David became the on-again, off-again publisher of the Evergreen Free Press, an alternative paper at Evergreen College near Olympia. David also stayed true to his affection for “recreational” drugs marijuana and the buying and selling of them.
Over two years, I never knew my roommate to be in the league of dealers who order planeloads of pot from Central American bad guys. But, we often had strangers visit our Back Bay apartment with cash in hand.
Sadly, if not unsurprisingly, drugs were David’s undoing. He was murdered in 2003 by two men, who stabbed him repeatedly and threw him in the trunk of a Toyota.
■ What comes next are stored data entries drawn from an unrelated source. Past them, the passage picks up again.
Crystal & Symmetry & System & Method & Remark & Surface energy [J/m²] \\
\hline
orthorhombic NiGe & Pnma & (010) surface, 5.2 Å film & DFT (PBE) & doubtful: it includes the strain energy of another functional's geometry & 1.54 \\
MgGeO$_{3}$ & C2/m & (100) facet, thickness t = 6.2 Å & RPBE & - & 0.19 \\
PtSeTe & P3m1 & (11$\bar{2}$0) facet, thickness t = 7.9 Å & DFT (PBE) & - & 0.77 \\
TiNbN$_{2}$ & I4$_{1}$/amd & (001) facet, thickness t = 6.4 Å & DFT (PBEsol) & - & 1.54 \\
wurtzite AlSb & P6$_{3}$mc & (11$\bar{2}$0) facet, thickness t = 10.9 Å & PET-MAD-S 1.6 (machine-learned potential) & - & 0.61 \\
ScAlO3 & C2/m & (001) surface, 12.8 Å film & SevenNet-0 (machine-learned potential) & - & 0.89 \\
WC-type MoN & P-6m2 & (11-20) surface, 12.8 Å film & r2SCAN meta-GGA & - & 2.05 \\
ordered Hf$_{0.5}$Zr$_{0.5}$O$_{2}$ & Pmmn & (010) facet, thickness t = 5.4 Å & CHGNet 0.3.0 (machine-learned potential) & - & 1.34 \\
ordered AlP$_{0.6}$As$_{0.4}$ & R3m & (11$\bar{2}$0) facet, thickness t = 5.9 Å & DFT (PBE) & - & 0.85 \\
Al$_{5}$PAs$_{3}$Sb & R3m & (11$\bar{2}$0) facet, thickness t = 4.0 Å & PET-OMat-S (machine-learned potential) & - & 0.53 \\
B2 NiAl & Pm$\bar{3}$m & (110) facet, thickness t = 12.3 Å & MACE-MPA-0 (machine-learned potential) & - & 1.57 \\
NbSiC2 & P63mc & (11-20) surface, 4.8 Å film & DFT (PBEsol) & - & 1.84 \\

David bled to death in there and, after leaving him dead in the woods for a few days in panic, the men – boys, really, at 21 and 19 – returned to hack him up and bury most of his parts in shallow graves. David’s head has still not been found.
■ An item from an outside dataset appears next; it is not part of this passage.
First-principles data

HfMgZn₄ in Pmma, orthorhombic, (001) plane strained biaxially by -0.75% | PBE | density of states within about 0.4 eV of the Fermi energy: 0.496 states/eV per atom | energy relative to the unstrained structure: 1.081 meV atom⁻¹ | average in-plane stress (tensile positive): -1.279 GPa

What was left of David George was stumbled upon by a hapless hiker. The killers, Mert Celebisoy and Felix D’Allesandro, were tried and convicted and are serving lengthy sentences in an Oregon prison.
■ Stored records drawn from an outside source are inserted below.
First-principles data

Task: estimate the r2SCAN+rVV10 result for C18H13N5 (space group P-1).
Answer: distance to the next valence band 0.00 eV

Task: estimate the r²SCAN result for CaPdPtGa2 (space group P4/nmm).
Answer: plasma frequency 4.20 eV, rms Fermi velocity 4.72 ×10⁵ m/s, resistivity times mean free path 14.9 ×10⁻¹⁶ Ω m², lowest plasma frequency 3.65 eV, highest plasma frequency 4.44 eV and resistivity times mean free path along best axis 12.6 ×10⁻¹⁶ Ω m²

Q: What does r2SCAN+rVV10 give for TlHg3Cl7 (space group C2/m)?
A: The electrons per atom (filled shells, Tl 6s) is 2.0, the band centre from the valence band top (filled shells, Tl 6s) is -3.15 eV, the electrons per atom (filled shells, Tl 6p) is 0.7, the electrons per atom (filled shells, Hg 5d) is 9.9, the band centre from the valence band top (filled shells, Hg 5d) is -5.77 eV and the electrons per atom (filled shells, Cl 3p) is 5.5.

Task: estimate the r²SCAN result for zircon-type TmPO4.
Answer: mean Bader basin volume (Tm) 11.5 Å³, mean Bader basin volume (P) 2.7 Å³ and mean Bader basin volume (O) 13.7 Å³

Q: What does r²SCAN give for FrZnF3 (space group Pm-3m)?
A: The mean Bader basin volume (Fr) is 29.8 Å³, the mean Bader basin volume (Zn) is 9.4 Å³ and the mean Bader basin volume (F) is 13.0 Å³.

Task: estimate the r²SCAN result for CaO2 (space group I4/mmm).
Answer: electrons per atom (filled shells, O 2p) 4.7 and band centre from the valence band top (filled shells, O 2p) -3.29 eV

Task: estimate the r2SCAN+rVV10 result for Ba(OH)Br·4H2O (space group P-1).
Answer: calculated least direct gap 4.78 eV

Q: What does r2SCAN+U give for Ni3TeO6 (space group R3)?
A: The electron effective mass is 0.40 m_e.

According to an appeal document, both men blamed each other:
Celebisoy testified that D’Allesandro had asked him to drive to a meeting with George. D’Allesandro was not satisfied with a recent marijuana purchase and wanted to talk with George. They met George on the street and he got into the car and Celebisoy drove while George and D’Allesandro talked. D’Allesandro demanded his money back and George refused. D’Allesandro became irate, reached over the seat, and stabbed George several times. Celebisoy stopped the car and got out; then George got out of the car, stumbled, and fell near the trunk. Threatening with the bloody knife, D’Allesandro ordered Celebisoy to ‘Pop the trunk.’ Celebisoy complied and, at D’Allesandro’s request, helped lift George into the trunk. Celebisoy denied having any advance knowledge that D’Allesandro was planning to kill George. D’Allesandro testified that Celebisoy called him to arrange a meeting so he (Celebisoy) could purchase cocaine from George. D’Allesandro arranged the meeting and drove Celebisoy to meet George. George sat in the front passenger seat while Celebisoy sat in the back seat. As D’Allesandro drove around, Celebisoy and George conversed. They started to argue loudly, and Celebisoy said, ‘Here you go, motherf***er,’ and Celebisoy stabbed George multiple times in the back.
People can be unspeakably violent to each other. The Romans threw Christians to the lions. The English, who gave us our just laws, ripped people apart and cut out their entrails. Revered artists, from Caravaggio to Tarantino, have made gore an art form.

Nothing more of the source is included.